Taylor Olson and Lixu Wang Awarded IBM PhD Fellowships

Northwestern Engineering computer science PhD students Taylor Olson and Lixu Wang have been awarded IBM PhD Fellowships in recognition of their demonstrated academic excellence and innovative research.

Founded in 1951, the highly competitive, global IBM PhD Fellowship Award program is intended to support exceptional PhD students whose research is aligned with IBM focus areas, including artificial intelligence, hybrid cloud technology, quantum computing, responsible and inclusive technology, and security. Award recipients are nominated by faculty members and selected based on their potential for academic and research excellence.

Taylor Olson

Olson is a PhD candidate in computer science advised by Ken Forbus, Walter P. Murphy Professor of Computer Science at the McCormick School of Engineering and director of the Qualitative Reasoning Group.

Olson’s research lies at the intersection of human-centered artificial intelligence, epistemology, and philosophy. He investigates normative theories, logical reasoning, and machine learning, and aims to create responsible and inclusive artificial intelligence systems with social and moral competence.

Taylor Olson“I am interested in examining what it would take to build an ethical machine,” Olson said. “By exploring this question and those that it brings up, we may also come to better understand ourselves as moral agents.”

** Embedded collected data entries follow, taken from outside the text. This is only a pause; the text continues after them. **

Q: What does ML-DFT-HSE06 give for trigonal Tl₂SnBi₂S₆(101̄1) [#147] (from the bulk band edges)?
A: The E_vac − E_VBM is 5.5 eV.

Q: What does ML-DFT-r2SCAN give for tetragonal K₂VPN₄(100) [#82] (from the bulk band edges)?
A: The E_vac − E_VBM is 4.1 eV.

Task: estimate the ML-DFT-HSE06 result for monoclinic Ba₂As₂O₇(110) [#12] (from the bulk band edges).
Answer: E_vac − E_VBM 6.6 eV

Q: What does ML-DFT-HSE06 give for the (001) surface of GaSbSe3 [Pnma] (from the bulk band edges)?
A: The E_vac − E_VBM is 5.8 eV.

Q: What does ML-DFT-HSE06 give for rhombohedral NaErS₂(101̄4) [#166] (from the bulk band edges) (remark: 4f levels left out)?
A: The E_vac − E_VBM is 5.8 eV.

Task: estimate the ML-DFT-r2SCAN result for the (10-1) surface of CuZr2O2(PO4)2 [P21/c] (from the bulk band edges).
Answer: E_vac − E_VBM 6.7 eV

Q: What does ML-DFT-HSE06 give for monoclinic Ca₃MgCo₂O₆(001) [#12] (from the bulk band edges)?
A: The E_vac − E_VBM is 4.3 eV.

Q: What does ML-DFT-HSE06 give for perovskite NaMgF₃(001) [#62] (from the bulk band edges)?
A: The E_vac − E_VBM is 10.1 eV.

Q: What does ML-DFT-r2SCAN give for orthorhombic RaP₂O₆(100) [#19] (from the bulk band edges)?
A: The E_vac − E_VBM is 7.2 eV.

Task: estimate the ML-r2SCAN+rVV10 result for tetragonal CuInSiSe₄(105) [#82] (from the bulk band edges).
Answer: E_vac − E_VBM 5.8 eV

Task: estimate the ML-DFT-HSE06 result for monoclinic Sr₂InSbO₆(101̄) [#12] (from the bulk band edges).
Answer: E_vac − E_VBM 7.2 eV

Task: estimate the ML-r2SCAN+rVV10 result for orthorhombic CsK₂TeCl(130) [#63] (from the bulk band edges).
Answer: E_vac − E_VBM 3.6 eV

Task: estimate the ML-DFT-HSE06 result for the (101) surface of SrSeO3 [P21/c] (from the bulk band edges).
Answer: E_vac − E_VBM 6.9 eV

Task: estimate the ML-DFT-r2SCAN result for triclinic Cs₂Ga₂O(AsO₄)₂(11̄1) [#2] (from the bulk band edges).
Answer: E_vac − E_VBM 7.4 eV

Q: What does ML-r2SCAN+rVV10 give for tetragonal Tl₅Se₂Cl(001) [#140] (from the bulk band edges)?
A: The E_vac − E_VBM is 4.1 eV.

Q: What does ML-DFT-HSE06 give for the (100) surface of AlO [P41212] (from the bulk band edges)?
A: The E_vac − E_VBM is 6.2 eV.

Q: What does ML-DFT-HSE06 give for orthorhombic Li₂FeSnO₄(110) [#31] (from the bulk band edges)?
A: The E_vac − E_VBM is 4.9 eV.

Q: What does ML-DFT-HSE06 give for trigonal SrZrWO₆(101̄0) [#163] (from the bulk band edges)?
A: The E_vac − E_VBM is 7.6 eV.

Task: estimate the ML-DFT-HSE06 result for hexagonal BaBeO₃(112̄0) [#194] (from the bulk band edges).
Answer: E_vac − E_VBM 6.2 eV

Task: estimate the ML-DFT-r2SCAN result for tetragonal Cu₂CN₂(112) [#139] (from the bulk band edges).
Answer: E_vac − E_VBM 5.0 eV

Task: estimate the ML-DFT-HSE06 result for triclinic ordered Cs₀.₅K₀.₅MnGeF₅(001) [#2] (from the bulk band edges).
Answer: E_vac − E_VBM 5.9 eV

Q: What does ML-DFT-r2SCAN give for hexagonal ZnScO₂(101̄1) [#194] (from the bulk band edges)?
A: The E_vac − E_VBM is 4.0 eV.

Q: What does ML-DFT-HSE06 give for triclinic C₁₆H₁₄N₄O₄(100) [#2] (from the bulk band edges)?
A: The E_vac − E_VBM is 6.0 eV.

Task: estimate the ML-r2SCAN+rVV10 result for monoclinic FrAlTe₂(311̄) [#15] (from the bulk band edges).
Answer: E_vac − E_VBM 4.8 eV

Q: What does ML-DFT-HSE06 give for orthorhombic BaVS₃(310) (from the bulk band edges)?
A: The E_vac − E_VBM is 5.6 eV.

Task: estimate the ML-DFT-r2SCAN result for the (100) facet of orthorhombic TaO(PO₄) [#19] (from the bulk band edges).
Answer: E_vac − E_VBM 9.8 eV

Task: estimate the ML-r2SCAN+U result for orthorhombic Sr₂CoO₄(101) [#62] (from the bulk band edges).
Answer: E_vac − E_VBM 4.9 eV

Q: What does ML-DFT-HSE06 give for the (110) surface of La2SiBi2O8 [Cmc21] (from the bulk band edges)?
A: The E_vac − E_VBM is 5.8 eV.

Q: What does ML-DFT-HSE06 give for the (001) surface of CaCuO2(O2) [P-1] (from the bulk band edges)?
A: The E_vac − E_VBM is 6.9 eV.

Task: estimate the ML-DFT-HSE06 result for the (001) surface of K2AlHF4 [P4/mmm] (from the bulk band edges).
Answer: E_vac − E_VBM 5.5 eV

Q: What does ML-DFT-r2SCAN give for monoclinic BaSnS₂(001) [#15] (from the bulk band edges)?
A: The E_vac − E_VBM is 4.2 eV.

Task: estimate the ML-DFT-HSE06 result for monoclinic MnS₂O₅(001) [#15] (from the bulk band edges).
Answer: E_vac − E_VBM 6.9 eV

Estimates from a network trained on simulations for real and hypothetical materials (not calculations):

[ML-r²SCAN+rVV10] silicon hafnium gallium oxide glass (Hf/(Si+Hf+Ga) = 0.17, Ga/(Si+Hf+Ga) = 0.15) (remark: a learned potential made the glass): energy of formation ΔEf = -2.9 eV per atom
[ML-r²SCAN+rVV10] gallium tin germanium oxide glass (Sn/(Ga+Sn+Ge) = 0.4, Ge/(Ga+Sn+Ge) = 0.18) (remark: a learned potential made the glass): energy of formation ΔEf = -1.8 eV per atom
[ML-r²SCAN+rVV10] yttrium zirconium silicon oxide glass (Zr/(Y+Zr+Si) = 0.25, Si/(Y+Zr+Si) = 0.19) (remark: a learned potential made the glass): energy of formation ΔEf = -3.7 eV per atom
[ML-r2SCAN] glassy Ni–Fe–Zr–Ta (60 at.% Ni, 25 at.% Fe, 10 at.% Zr and 5 at.% Ta) (remark: a learned potential made the glass): energy of formation ΔEf = -0.1 eV per atom
[ML-r²SCAN+rVV10] Ga–Sb–Te glass (23 at.% Ga, 25 at.% Sb and 52 at.% Te) (remark: a learned potential made the glass): energy of formation ΔEf = -0.2 eV per atom
[ML-r²SCAN+rVV10] zirconium silicon gallium oxide glass (Si/(Zr+Si+Ga) = 0.12, Ga/(Zr+Si+Ga) = 0.09) (remark: a learned potential made the glass): energy of formation ΔEf = -3.4 eV per atom
[ML-r2SCAN] glassy Zr–Cu–Fe (63 at.% Zr, 19 at.% Cu and 18 at.% Fe) (remark: a learned potential made the glass): energy of formation ΔEf = 0.0 eV per atom
[ML-r²SCAN+rVV10] indium oxide glass (remark: a learned potential made the glass): energy of formation ΔEf = -1.8 eV per atom
[ML-r²SCAN+rVV10] amorphous Ta59Ge29Zr12 oxide (remark: a learned potential made the glass): energy of formation ΔEf = -2.7 eV per atom
[ML-r²SCAN+rVV10] SiZrAlBON glass (17.6 at.% Si, 9.2 at.% Zr, 7.3 at.% Al, 4.2 at.% B, 43.2 at.% O and 18.5 at.% N) (remark: a learned potential made the glass): energy of formation ΔEf = -2.5 eV per atom
[ML-r²SCAN+rVV10] amorphous Sb32Se68 (remark: a learned potential made the glass): energy of formation ΔEf = -0.1 eV per atom
[ML-r²SCAN+rVV10] titanium aluminum gallium oxide glass (Al/(Ti+Al+Ga) = 0.3, Ga/(Ti+Al+Ga) = 0.25) (remark: a learned potential made the glass): energy of formation ΔEf = -3.0 eV per atom
[ML-r²SCAN+rVV10] Ti–Ge–H glass (9 at.% Ti, 60 at.% Ge and 31 at.% H, ρ = 2.388 g/cm³) (remark: a learned potential made the glass): energy of formation ΔEf = 0.2 eV per atom
[ML-r2SCAN] glassy Fe–Co–Zr–B (47 at.% Fe, 27 at.% Co, 9 at.% Zr and 17 at.% B) (remark: a learned potential made the glass): energy of formation ΔEf = 0.0 eV per atom
[ML-r2SCAN] amorphous Zr51Ni27Hf9P13 (remark: a learned potential made the glass): energy of formation ΔEf = -0.5 eV per atom
[ML-r²SCAN+rVV10] AlPON glass (37.3 at.% Al, 4.1 at.% P, 42.7 at.% O and 15.8 at.% N) (remark: a learned potential made the glass): energy of formation ΔEf = -2.6 eV per atom
[ML-r²SCAN+rVV10] Ta–Se–S glass (28 at.% Ta, 49 at.% Se and 23 at.% S) (remark: a learned potential made the glass): energy of formation ΔEf = -0.8 eV per atom
[ML-r2SCAN] Co–Y–B–Te glass (68 at.% Co, 16 at.% Y, 12 at.% B and 4 at.% Te) (remark: a learned potential made the glass): energy of formation ΔEf = 0.0 eV per atom
[ML-r²SCAN+rVV10] lutetium hafnium aluminum oxide glass (Hf/(Lu+Hf+Al) = 0.36, Al/(Lu+Hf+Al) = 0.17) (remark: a learned potential made the glass): energy of formation ΔEf = -3.7 eV per atom
[ML-r²SCAN+rVV10] O–H glass (43 at.% O and 57 at.% H, ρ = 1.731 g/cm³) (remark: a learned potential made the glass): energy of formation ΔEf = -1.2 eV per atom
[ML-r²SCAN+rVV10] Zn–Zr–Te–Se glass (17 at.% Zn, 4 at.% Zr, 49 at.% Te and 30 at.% Se) (remark: a learned potential made the glass): energy of formation ΔEf = -0.2 eV per atom
[ML-r²SCAN+rVV10] silicon tin aluminum oxide glass (Sn/(Si+Sn+Al) = 0.25, Al/(Si+Sn+Al) = 0.07) (remark: a learned potential made the glass): energy of formation ΔEf = -2.6 eV per atom
[ML-r²SCAN+rVV10] SiBON glass (39.6 at.% Si, 3 at.% B, 5.2 at.% O and 52.3 at.% N) (remark: a learned potential made the glass): energy of formation ΔEf = -1.2 eV per atom
[ML-r²SCAN+rVV10] zirconium lanthanum phosphorus magnesium oxide glass (La/(Zr+La+P+Mg) = 0.25, P/(Zr+La+P+Mg) = 0.1, Mg/(Zr+La+P+Mg) = 0.07) (remark: a learned potential made the glass): energy of formation ΔEf = -3.6 eV per atom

ML estimates for materials that may not exist.

With ML-r²SCAN, we obtain for CoInAl2 in Cmcm an unscreened plasma frequency of 3.7 eV. Calculations on a-Fe–Co–B (67 at.% Fe, 9 at.% Co and 24 at.% B) with ML-r²SCAN (remark: a learned potential made the glass) yield a mass density of 7.4 g/cm^3. Calculations on melt-quenched amorphous Ti0.68B0.32Ox with ML-r2SCAN+rVV10 (remark: a learned potential made the glass) yield a per-atom formation energy of -3.0 eV per atom. Calculations on Sn2AsO4F in P-42_1m, no. 113 with ML-r2SCAN+rVV10 yield an estimated bandgap energy of 2.9 eV. Calculations on P-3m1 Ba5Ta4O15 (0001) covered by I4/mmm SrGa4 (101) with ML-r2SCAN+rVV10 (remark: this method failed a lab check) yield a work of separation W_sep of 1.0 J/m^2. With ML-HSE, we obtain for a (20-21)-oriented AlRaH5 surface in P3m1, no. 156 (from the bulk band edges) an ionization potential (IP) of 5.5 eV. With ML-r2SCAN+rVV10, we obtain for BiTeAt in P3m1, no. 156 a CBM effective mass of 0.21 m_0. Calculations on a (101)-oriented Al2Ni2Ba surface in P4/nmm, no. 129 with ML-r2SCAN+rVV10 yield a work function of 2.4 eV. Calculations on W2ScN5 in P-1, no. 2 with ML-r²SCAN yield a shear modulus G of 72 GPa. With an ML model of a learned potential, we obtain for melt-quenched amorphous Si–Sb–Te–Se (8 at.% Si, 34 at.% Sb, 36 at.% Te and 22 at.% Se) a mass density of 5.2 g/cm^3. Calculations on a (10-1)-oriented ZrLi3O4 surface in P2/c, no. 13 with ML-r²SCAN yield an ionization potential (IP) of 5.9 eV. Calculations on a (10-10)-oriented Pt6Ba2Ge3 surface in P-62m, no. 189 with ML-RPBE yield a DFT-RPBE adsorption energy E_ads of N of 0.9 eV. With ML-r2SCAN+rVV10 with HSE06 band edges, we obtain for R-3m cadmium chloride (0001) with an I4_1md tantalum arsenide (103) overlayer (remark: this method failed a lab check) a Schottky barrier height for electrons of 0.9 eV. Calculations on the aluminum (001)/hafnium carbide (001) interface with ML-r2SCAN+rVV10 (remark: this method failed a lab check) yield a work of separation W_sep of 2.1 J/m^2. Calculations on C7H10O6 in P2_1, no. 4 with ML-r2SCAN+rVV10 yield an effective mass of holes of 9 m_0. Calculations on Ir4Sr5Si4 in I4/m, no. 87 with ML-r²SCAN yield a shear modulus G of 32 GPa. Calculations on C14H12Ag2N2O4 in C2/c with ML-HSE yield an estimated bandgap energy of 3.5 eV. Calculations on I-42d silica (001) covered by I-42m copper cadmium tin sulfide (001) with ML-r2SCAN+rVV10 (remark: this method failed a lab check) yield a work of separation W_sep of 1.0 J/m^2. Calculations on TiV21GeO42 in I4/m with ML-r2SCAN+U+rVV10 yield an estimated bandgap energy of 0.1 eV. With ML-r2SCAN+rVV10, we obtain for a (201)-oriented Y5N4Cl surface in C2/m, no. 12 a work function of 2.5 eV. Calculations on a (021)-oriented Y3Cu2CsTe6 surface in C2, no. 5 (from the bulk band edges) with ML-HSE yield an ionization potential (IP) of 4.7 eV. With ML-HSE06 + spin-orbit coupling, we obtain for In0.0625Ga0.9375As/In0.5Ga0.5P on GaAs(001) (remark: this method failed a lab check) a valence band offset (In0.0625Ga0.9375As relative to In0.5Ga0.5P) of 0.5 eV. Calculations on P4/nmm BaZrN2 (001) covered by Fm-3m iridium (111) with ML-r2SCAN+rVV10 (remark: this method failed a lab check) yield a work of separation W_sep of 1.3 J/m^2. Calculations on Cs2InGaF6 in R-3m (at 300 K) with ML-r²SCAN yield a phonon thermal conductivity of the isotopically pure crystal of 0.6 W/(m K). With ML-r²SCAN, we obtain for melt-quenched amorphous Si-Sc-Al-O-N (cation ratio Si:Sc:Al = 84:10:6, N/(N+O) = 0.12) (remark: a learned potential made the glass) a ΔE_form of -2.7 eV per atom. Calculations on Mg3YCaLiAs4 in Pc, no. 7 with ML-HSE yield an estimated bandgap energy of 1.4 eV. Calculations on Al3Cd in contact with amorphous hafnium oxide, with 2 O/nm² at the interface with ML-r²SCAN (remark: a learned potential made the glass; this method failed a lab check) yield an effective work function of 3.5 eV. Calculations on a (001)-oriented Sn2NH2F3 surface in Pmmn, no. 59 with ML-r²SCAN yield an ionization potential (IP) of 5.5 eV. Calculations on the (110) surface of Fe2NiSi in F-43m with ML-r²SCAN yield a work function of 4.8 eV. With ML-r2SCAN+U, we obtain for K2Sr2S3O12 in P2_13, no. 198 a CBM effective mass of 0.5 m_0. With ML-r²SCAN, we obtain for ZnSi2O6 in P4_2/mnm, no. 136 a shear modulus G of 141 GPa. With ML-r2SCAN and r2SCAN+rVV10, we obtain for Sn6Zn3Sr2BaSe18 in P2_1, no. 4 a high-frequency dielectric constant of 6.7.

Olson is currently working on a project to develop safer and more interpretable AI systems with moral guard rails.

“With all the hype around deep learning, some are attempting to create ethical AI systems by simply training on tons of ‘ethical’ data, but these models can be unreliable,” Olson said. “My project combines learning models with explicit moral rules and reasoning capabilities so the system aims to learn social norms from training data, but it can also reject those that are immoral. Philosophically analyzing this distinction between morality and convention is thus one of the most interesting and key aspects of this project.”

Olson acknowledged Forbus and his lab colleagues as well as Kyla Ebels-Duggan, professor of philosophy at Northwestern’s Weinberg College of Arts and Sciences, for their guidance and the many brainstorming sessions that helped shape his work.

“My research has allowed — really forced — me to explore and communicate things deep inside of myself,” Olson said. “To see that these have resonated with others makes this process feel communal and that means a great deal to me.”

Olson earned bachelor’s degrees in computer science and mathematics and a minor in philosophy from the University of Northern Iowa. While pursuing the mechanical engineering program at Kirkwood Community College, Olson was a starting all-region point guard with Kirkwood’s basketball team.

Lixu Wang

Wang is a PhD candidate in computer science and a visiting research scientist at General Motors in Detroit.

Lixu Wang“Receiving the IBM PhD Fellowship is a great recognition and encouragement for my previous research work,” Wang said. “It certainly also strengthens my determination to achieve the goals I have set for the future. I hope to become a faculty member after graduation and will try my best to be a contributor and an influencer in making AI truly and responsibly beneficial to the real world.”

Drawing from techniques in federated learning, out-of-distribution generalization, continual learning, and secure multi-party computation, Wang is developing socially responsible large language and vision-language models.

He aims to develop secure and robust AI model training processes that both protect data privacy and defend against active attacks. He is also focused on ensuring that trained AI models are more responsible through approaches including strict access control of data or task distribution and intellectual property protection.

Wang is co-advised by assistant professor of computer science Xiao Wang and Qi Zhu, associate professor of electrical and computer engineering and (by courtesy) computer science at Northwestern Engineering. Wang earned a bachelor of engineering degree from Zhejiang University, advised by Wenyuan Xu.

“I really appreciate the professional and meticulous instruction from my advisors, Professor Qi Zhu and Professor Xiao Wang and I also want to thank my previous collaborators for their help and contributions,” Wang said.